- [WHAT YOU SHOULD DO]: Would you please output only the lines from the one containing "tetragonal Hg2LiMg3 (space" through the end of the entries below, exactly as written?
[Opening INFORMATION SUPPLIED section]
DFT results

trigonal Ge3S2Te4 (space group P3m1), pressurized to 1 GPa by r2SCAN+rVV10 → computed energy gap 0.0 eV
triclinic Al2TeSe2 (space group P1) by r²SCAN → computed smallest direct gap 2.645 eV
orthorhombic AlCo3Rh3Ta (space group Amm2) by MACE-MPA-0 (machine-learned potential) (remark: without LO-TO splitting) → highest phonon wavenumber at q = 0 (without LO–TO splitting) 300 cm-1
rhombohedral Cd7S5SeTe (space group R3m), pressurized to 4.5 GPa by r²SCAN → unit-cell edge length a 3.869 Å, unit-cell parameter c 66.92 Å, theoretical density 6.626 g/cc, nearest-neighbor distance averaged over all atoms 2.717 Å, d_min(Cd–first shell) 2.685 Å, maximum first-shell Cd–neighbour separation r_max 2.941 Å
Y3ScIn4 (space group Im-3m), on the lattice of Y3ScAl4 by HSE → computed energy gap 0.0 eV
monoclinic NbSI2 (space group C2), lattice parameters set to NbSBr2 values by HSE06+D3 → computed smallest direct gap 1.727 eV
monoclinic NbBiCa2O6 (space group C2/m), uniaxially strained by -3% along [010], zero transverse strain by SevenNet-0 (machine-learned potential) → strain energy Es 8.352 meV/atom, tension-positive uniaxial stress -6.301 GPa
cubic InFeRuTa (space group F-43m) by N12 (remark: without LO-TO splitting) → highest phonon wavenumber at q = 0 (without LO–TO splitting) 240 cm-1
trigonal W3Ta2C2N3 (space group P3m1) by LDA (remark: doubtful: it includes the strain energy of another functional's geometry) → enthalpy of formation -0.8 eV/atom
cubic Fe2MnSi (space group Fm-3m), +3% biaxial strain parallel to (001) by HSE → density of electronic states g(E) within roughly 0.2 eV on either side of the Fermi level 0.401 states/eV per atom, spin polarisation near the Fermi level -26.83 %, maximum site-projected spin moment 3.220 μ_B
KGdTe2 (space group R-3m) by GGA-PBEsol → c44 19.54 GPa, maximum site-projected spin moment 6.926 μ_B, VRH Poisson's ratio 0.251, isotropic aggregate VP 3.107 km/s, shear sound speed (polycrystalline) 1.791 km/s, elastic Debye temperature θD 181.2 K
MgPb3TeS2Se (space group P1), at 1.5 GPa by mBEEF → computed smallest direct gap 1.383 eV
monoclinic HfIn2Br2I4 (space group C2/m), -1.5% biaxial strain parallel to (100) by HSE → atomic volume 39 Å3/atom
rhombohedral TaNb3C3 (space group R3m) by MACE-MPA-0 (machine-learned potential) → enthalpy of formation -0.6 eV/atom
HfTiVTa2C5 (space group Pm) by GGA-PBEsol → atomic volume 11 Å3/atom
tetragonal WTa2Ge2 (space group P4/mbm), +3% biaxial strain parallel to (001) by r²SCAN → lattice strain perpendicular to the (001) planes -3.164 %
tetragonal Ni5Fe2Cr (space group I4/mmm), -3% biaxial strain parallel to (001) by SCAN+rVV10 → computed energy gap 0.0 eV
CaNi2Al (space group P4/mmm) by SevenNet-l3i5 (machine-learned potential) → Hill-averaged shear modulus GH 38.75 GPa, Hill-averaged Young's modulus 101.4 GPa, c11 112.7 GPa, c12 73.98 GPa, c13 66.19 GPa, c33 163.7 GPa
orthorhombic C2H6Cl5TaSe (space group Cmc2_1) by SevenNet-0+D3(BJ) (machine-learned potential) → enthalpy of formation -0.8 eV/atom
BaTiAs2 (space group P63/mmc) by r²SCAN → atomic volume 25 Å3/atom
trigonal Hg3Be3SeTe5 (space group P3m1), uniaxially strained by +2% along [0001], zero transverse strain by HSE → computed energy gap 0.2 eV
cubic RhAgRb2F6 (space group Fm-3m) by r²SCAN → enthalpy of formation -2.3 eV/atom
rhombohedral SnCdBr6 (space group R-3) by vdW-DF-cx → average electron effective mass 0.22 mₑ
ZrTaN2 (space group Pmma) by WC → density of electronic states g(E) within roughly 0.2 eV on either side of the Fermi level 0.406 states/eV per atom
NbVSe4 (space group Pm), on the lattice of NbMoSe4 by r2SCAN+D3(BJ) → nearest-neighbor distance averaged over all atoms 2.528 Å, avg. NN distance at the V site (6 neighbors) 2.520 Å
rhombohedral Ga4CdP4S (space group R3m), -0.75% biaxial strain parallel to (10-10) by HSE → computed energy gap 2.4 eV
monoclinic BiAu3S4 (space group C2/m) by r²SCAN → density of electronic states g(E) within roughly 0.2 eV on either side of the Fermi level 0.162 states/eV per atom
tetragonal Hg2LiMg3 (space group P4/mmm) by PBEsol+D3(BJ) → density of electronic states g(E) within roughly 0.2 eV on either side of the Fermi level 0.263 states/eV per atom
orthorhombic digallium pentatelluride (Ga2Te5) (space group Cmc2_1) by HSE → computed energy gap 1.2 eV; vs measured: Ga2Te5 (I4/m): smallest direct gap 1.36 eV (film, optical absorption corrected for scattering)
Ta2NbW2Si4 (space group C2/m) by r²SCAN → mean distance between the Si site and its first-shell neighbors 2.848 Å
Cs3RhF6 (space group R-3) by AM05 → computed smallest direct gap 2.100 eV
monoclinic C4H4FN3O (space group P2_1/c) by DD-r2SCANH → computed smallest direct gap 6.419 eV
[Closing INFORMATION SUPPLIED section]
- [SOLUTION TO THIS TASK]:
tetragonal Hg2LiMg3 (space group P4/mmm) by PBEsol+D3(BJ) → density of electronic states g(E) within roughly 0.2 eV on either side of the Fermi level 0.263 states/eV per atom
orthorhombic digallium pentatelluride (Ga2Te5) (space group Cmc2_1) by HSE → computed energy gap 1.2 eV; vs measured: Ga2Te5 (I4/m): smallest direct gap 1.36 eV (film, optical absorption corrected for scattering)
Ta2NbW2Si4 (space group C2/m) by r²SCAN → mean distance between the Si site and its first-shell neighbors 2.848 Å
Cs3RhF6 (space group R-3) by AM05 → computed smallest direct gap 2.100 eV
monoclinic C4H4FN3O (space group P2_1/c) by DD-r2SCANH → computed smallest direct gap 6.419 eV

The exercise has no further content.